The Delhi Bench of Income Tax Appellate Tribunal (ITAT) has held that the principle of Res judicata would not be applicable to the income tax proceedings as each year is a separate event.

The assessee company, International Recreation Parks (P) Ltd was allotted land by Noida Authority on a 90 years lease of the development of the amusement park. The permissible use was on an area of 85% under ‘theme amusement and entertainment park’ and an area of 15% under commercial facilities supportive of park. The assessee had claimed that during the year under review it derived its income from development of real estate purpose of amusement park, signage, kiosks and promotional services, maintenance and parking charges at tenancy of licensed area.

The claim of assessee was that it had been offering income from tenancy of licensed area as income from house property since beginning and there had been no change in the facts of the company. In the assessment of the last three years under Section 143(3) of the Income Tax Act, the income from tenancy right had been offered to tax and accepted. It was submitted that later on the income tax assessment for the year 2010-11, 2011-12 and 2012-13, assessment year was completed under Section 153A and the property income so declared had been accepted.

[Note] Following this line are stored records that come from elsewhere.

Nb₄AlReC₂ [P6̄m2, #187] by ML-r²SCAN => minimum unscreened plasma frequency 2.46 eV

ML-r²SCAN predicts that Ga2Au5Ba (Immm, No. 71) has a modulus of rigidity (G) of 20.7 GPa. ML-HSE gives Zn2MgO3 (P21/c, No. 14) a predicted band gap of 3.36 eV. ML-r²SCAN predicts that the (110) surface of La3InO (Pm-3m) has a work function φ of 2.54 eV. ML-r²SCAN gives a-SiO2/(Sn,Gd)Ox/a-HfO2 (Sn:Gd = 75:25 in the interlayer) (remark: a learned potential made the glass; this method failed a lab check; the HfO2 is largely crystalline) a ΔVt of -0.120 V. ML-HSE gives WGeP3 (P-3m1, No. 164) a predicted band gap of 0.73 eV. ML-r²SCAN predicts that Mg15Y (P-6m2, No. 187) has a ΔHf of 0.00 eV atom⁻¹. ML-r²SCAN gives Ag4Se (I4/m, No. 87) a predicted band gap of 0.00 eV. ML-r²SCAN+rVV10 gives Th6H15BrN2O4 (P21, No. 4) a modulus of rigidity (G) of 36.8 GPa. ML-HSE predicts that a selenium-for-oxygen substitution (SeO) in xenotime TbPO4 (remark: further charges may be stable; 4f levels left out) has a (+/0) thermodynamic transition level above the valence band edge of 1.51 eV. ML-r²SCAN predicts that Y6Cu2Au (Immm) has a predicted band gap of 0.00 eV. ML-r²SCAN predicts that the (001) surface plane of Sn6Ag2Te9 (Cm, No. 8) has a surface energy of 0.18 J m⁻². ML-r²SCAN predicts that the (11-20) surface plane of InCdAsTe (R3m, No. 160) has an IP of 5.33 eV. ML-r²SCAN+rVV10 gives the (Fe_Li + Li_Fe) defect complex in FeLiSe2 (Pna21, No. 33) (charge: 0) an antisite pair formation energy (nearby sites) of 0.90 eV. ML-r²SCAN gives ordered Cd0.5Zn0.5Se (Cm, No. 8) (temp. 300 K) a lattice thermal conductivity κl in the absence of isotopic disorder of 5.5 W m⁻¹ K⁻¹. ML-r²SCAN predicts that the (11-20) surface plane of ordered NiZn3Se0.25S3.75 (R3m, No. 160) has a surface energy of 0.61 J m⁻². ML-r²SCAN+rVV10 with HSE06 band edges predicts that a cobalt (0001) (P63/mmc) contact on strontium sulfide (100) (Fm-3m) (remark: this method failed a lab check) has an n-type Schottky barrier height of 0.77 eV.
Approximate values from a learned model for materials that may not exist (not simulated directly).

| formula | symmetry | system | method | lattice contribution to thermal conductivity in the isotopically pure limit [W m-1 K-1] |
|---|---|---|---|---|
| CaClO2Sc | P21/m | at 300 kelvin | ML-r²SCAN | 4.6 |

Ti₂CCl₂/1L-Sb₂Te₃ by ML-r²SCAN+rVV10 => unrelaxed separation energy per unit area 0.2 J/m2
monolayer Sb2Te3 on TiN(110) by ML-r²SCAN+rVV10 => unrelaxed separation energy per unit area 1.6 J/m2
Co(0001)/1L-PdS₂ by ML-r²SCAN+rVV10 => unrelaxed separation energy per unit area 2.2 J/m2
Pt(111)/1L-WSi₂N₄ by ML-r²SCAN+rVV10 => unrelaxed separation energy per unit area 0.6 J/m2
Task: estimate the ML-r²SCAN result for the La-Ag-Au compound La3AgAu (Cc).
Answer: ε2 at 5 eV excluding the intraband (Drude) term 5.4

Task: estimate the ML-r²SCAN with HSE06 band edges result for P_S in gudmundite (FeSbS) (remark: further charges may be stable).
Answer: (−/0) charge transition level below the CBM 0.7 eV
## Rb1 Sm1 Te2 (R-3m)
ML-r2SCAN+rVV10 and r2SCAN results
mean energy of the longitudinal polar phonons: 18.5 meV

## Li6 O7 Tl2 (R3m)
ML-DFT (r2SCAN) results
mean energy of the longitudinal polar phonons: 56.9 meV

## Ba7Zr(BO3)6 (R-3)
ML-DFT (r2SCAN) results
mean energy of the longitudinal polar phonons: 47.2 meV

## As1 Ba1 Mg1 Sb1 Sr1 (Cmc21)
ML-r2SCAN+rVV10 and r2SCAN results
mean energy of the longitudinal polar phonons: 21.1 meV

## F1 La3 O16 Te4 (P-1)
ML-DFT (r2SCAN) results
mean energy of the longitudinal polar phonons: 49.0 meV

## Ni1 O6 Sb2 (P42/mnm)
ML-DFT (r2SCAN) results
mean energy of the longitudinal polar phonons: 72.8 meV

## Ba3HfO5 (I4/mcm)
ML-r2SCAN+rVV10 and r2SCAN results
mean energy of the longitudinal polar phonons: 45.9 meV

## Ca2 Fe1 O6 Ta1 (P21/c)
ML-DFT (r2SCAN) results
mean energy of the longitudinal polar phonons: 76.6 meV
# Values estimated by a neural network for possibly hypothetical materials (not first-principles results)

We ran ML-HSE06 + spin-orbit coupling on Al0.6875Ga0.3125N/Cd0.0625Zn0.9375O on Al0.375Ga0.625N(10−10) (remark: this method failed a lab check) and found that its electron barrier from the first layer into the second is -1.3 eV.

When Nb2RuPdSn2 in I-42d (for T = 300 K) is calculated with ML-r²SCAN, the isotopically pure lattice thermal conductivity is 12 W/(m K).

# A fitted model's guesses for materials that may not exist (not calculations)

ML-r²SCAN shifted to the HSE06 gap + spin-orbit coupling run on C₅H₅BO₄ (space group P2₁/c) finished: zero-frequency electronic birefringence Δn(0) = 0.4
ML-r2SCAN run on Zr2N2Se (space group P63/mmc) finished: polaron binding energy for holes = 43 meV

 It was the case of assessee that for A.Y. 2014-15 and 2015-16 also with rental income under head ‘income from house property’ had been accepted. AO however taking note of the nature of business activities observed that the main operational revenue of assessee was coming from letting out commercial complex and maintenance charges and parking charges at commercial complex out of the total revenue earned. Thus, the income which assessee claimed to be from tenancy was to be assessed as income from business. Accordingly, I made the addition which had been deleted.

Kanv Bali, on behalf of the revenue primarily submitted that there was no error in the findings of AO and he had duly appreciated the nature of business and the manner of revenue generation.

Kapil Goel, on behalf of the revenue submitted that each year was a separate event and the principle of res judicata was not applicable.

The reliance of revenue and AO on the judgement of Supreme Court of India in the case of Chennai Properties & Investments Ltd. vs. CIT, was not of much consequence and benefit to the Revenue.

The two-member Bench of M. Balaganesh, (Accountant Member) and Anubhav Sharma, (Judicial Member) observed that the assessee was holding the properties and earning income by letting out those properties under the main objective of the company and accordingly, the Supreme Court had upheld the factual finding that letting of the properties was the business of assessee. The Bench further observed that the revenue’s claim to treat was as income from house property was not accepted and here it was otherwise, as Revenue wanted the rental income claim to be considered as business income.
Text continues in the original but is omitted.